I took the picture shown above before I even reached Norton Disney. I had just brought Clint to a shuddering halt outside Norton Disney Lodge which is a mile west of the village. I am looking down Newark Road - Newark being the closest significant town - after which Newark in New Jersey was named.
After donning my boots in Norton Disney I set off to the neighbouring village of Stapleford with its interesting and remote church some distance from the village and without proper road access. It is called All Saints and it has stood by The River Witham since the eleventh century.
I crossed the river and headed towards the next village called Carlton-le-Moorland. On the way my eye was drawn to the lonesome tree that you can see in the picture above. The land around it is like a prairie devoted to grain crops from which wild Nature has more or less been banished.
Above that's a photograph of St Mary's Church in Carlton. It also dates from the eleventh century and building probably commenced soon after the Norman Conquest. The interior was well-maintained suggesting that the church is well loved by the local community. Below there's a section of one of the stained glass windows. It's not especially old, dating from 1901 and in memory of a local woman called Mary Yalland or Dalland - I can't tell which.
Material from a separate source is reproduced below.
DFT results

Task: estimate the r2SCAN result for the Li(In) defect in PtIn2 [Fm-3m, #225] (site fraction 1/16).
Answer: density of states within about 0.4 eV of the Fermi level 0.370 states/eV per atom

Q: What does LDA give for MgGaAlSe2TeS [P1, #1]?
A: The computed band gap is 1.96 eV.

The next village I plodded to was Bassingham. I had never heard of it before planning this walk but it boasts a population of some 1,500 and rising. It is only eight miles from the city of Lincoln. Below that is Cobblers Cottage in Bassingham. It appears that the topiary to the right is meant to suggest a boot. Well, that's my theory anyway.
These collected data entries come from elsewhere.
Simulation summary

* cubic KCaCoH6 [F-43m, #216]: DFT-r2SCAN average electron effective mass 0.82 m_0
* CsRbLi4BiSb [Pmm2]: AM05 enthalpy of mixing ΔH_mix from the Pmm2 end members CsRbLi4Sb2 and CsRbLi4Bi2 0.339 meV/atom
* Hf2WAl3 [R-3m]: SG4 density of states within about 0.2 eV of the Fermi energy 0.644 states/eV per atom, polycrystalline shear modulus in the Voigt-Reuss-Hill approximation 100.7 GPa, Young's modulus (Voigt–Reuss–Hill average) 247.6 GPa, stiffness matrix element C11 273.5 GPa, stiffness matrix element C12 85.07 GPa, stiffness matrix element C13 91.78 GPa
* tetragonal Rh5InAl4 [P4/mmm, #123]: r2SCAN+SOC density of states within about 0.2 eV of the Fermi energy 0.263 states/eV per atom
* monoclinic InGaSTe [Pm, #6]: DFT-PBEsol (remark: without LO-TO splitting) highest Γ-point phonon frequency 315 cm^-1
* Ti2VC2Si [P-6m2]: DFT-HSE06 mean atomic volume 11.2 Å^3/atom
* hexagonal Zr3Cu2NiGa3 [P-62m, #189]: DFT-r2SCAN density of states within about 0.2 eV of the Fermi energy 0.433 states/eV per atom
* monoclinic Ba2SrMgZn2Se6 [C2/m, #12]: DFT-r2SCAN (remark: without LO-TO splitting) highest Γ-point phonon frequency 239 cm^-1
* tetragonal CaAl4 [I4/mmm, #139]: LAK ΔHf -0.21 eV/atom
* cubic Mg3HgTe4 [P-43m, #215]: AM05 lowest optical phonon frequency at Γ (imaginary shown as negative) 31.39 cm^-1
* trigonal MgCdZn4O6 [P3m1, #156]: PET-OMAD-S (machine-learned potential) (remark: without LO-TO splitting) highest Γ-point phonon frequency 601 cm^-1
* MgTiO3 [C2/m]: rigid-ion Morse (force field) (remark: doubtful: it relaxed to a cell whose proportions differ from the given one's by over 8%) lowest optical phonon frequency at Γ (imaginary shown as negative) 122.1 cm^-1
* trigonal In6P2AsSb3 [P3m1, #156]: PET-OMat-S (machine-learned potential) stiffness matrix element C44 18.98 GPa, Voigt-Reuss-Hill Poisson ratio ν_VRH 0.290, Vickers hardness HV from an empirical formula 3.128 GPa, longitudinal sound velocity vl (polycrystalline) 3.681 km s⁻¹, polycrystalline shear wave velocity 2.002 km s⁻¹, Debye characteristic temperature from elastic data 209.7 K
* rhombohedral AgAlF6 [R-3, #148]: DFT-HSE06 (remark: doubtful: a missing or small moment may come from starting with too little spin, or none) density of states within about 0.2 eV of the Fermi energy 0.898 states/eV per atom
* Ba2AlNbO6 [Fm-3m], +1% uniaxial strain along [111]: DFT-r2SCAN theoretical direct band gap 3.439 eV
* orthorhombic Ru2CoAl3 [Cmmm, #65]: SevenNet-l3i5 (machine-learned potential) polycrystalline shear modulus in the Voigt-Reuss-Hill approximation 76.02 GPa, Young's modulus (Voigt–Reuss–Hill average) 204.9 GPa, Voigt-Reuss-Hill Poisson ratio ν_VRH 0.348, longitudinal sound velocity vl (polycrystalline) 6.695 km s⁻¹, polycrystalline shear wave velocity 3.234 km s⁻¹, Debye characteristic temperature from elastic data 460.0 K
* hexagonal GaTe [P63/mmc], +1.8% shear strain between [11-20] and [1-100]: r2SCAN+D3(BJ) theoretical direct band gap 1.175 eV; vs lab value: GaTe (P63/mmc): smallest direct gap 1.45 eV (film, optical transmission)
* tetragonal AgGaSiSe4 [I-4, #82]: DFT-r2SCAN theoretical direct band gap 2.284 eV
* monoclinic Ba2Ag5SbSe5S [Cm, #8]: DFT-HSE06 average electron effective mass 0.50 m_0
* tetragonal HgZn4Te5 [I-4m2, #119], pressurized to 6 GPa: Stillinger-Weber (force field) (remark: without LO-TO splitting) highest Γ-point phonon frequency 299 cm^-1
* monoclinic W4Mo [C2/m, #12]: DFT-PBEsol density of states within about 0.2 eV of the Fermi energy 0.485 states/eV per atom, polarization-averaged intraband plasma energy 7.757 eV, orientation-averaged ρλ product 7.670 10⁻¹⁶ Ω m²
* WSiGe [P3212]: DFT-HSE06 (remark: doubtful) average electron effective mass 0.40 m_0
* cubic W3Zn [Pm-3n, #223], at the lattice parameters of Nb3Zn: DFT-HSE06 theoretical electronic band gap 0.00 eV
* PdNi2Sn4 [R-3m], at 16 GPa: DFT-r2SCAN density of states within about 0.2 eV of the Fermi energy 0.286 states/eV per atom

On my walk, I came across this old agricultural shed beneath an autumnal oak tree. The image probably appealed to me as I am a sucker for old sheds and tumbledown farm buildings. I took a dozen pictures of this shed which of course I would never have done if there had been a roll of film in my camera.
From Bassingham I plodded through one or two muddy fields heading towards the former site of RAF Swinderby - an air force base dating back to 1940. It closed in 1993 when the domestic part of the base became a new village called Witham St Hughs.
It was about 3.30 by the time I got there and the cloak of night was already beginning to envelop the landscape as you can tell from the image shown below. It was time to get marching like a soldier as I still had two miles to go to get back to Norton Disney and my faithful petrol-driven steed - Sir Clint.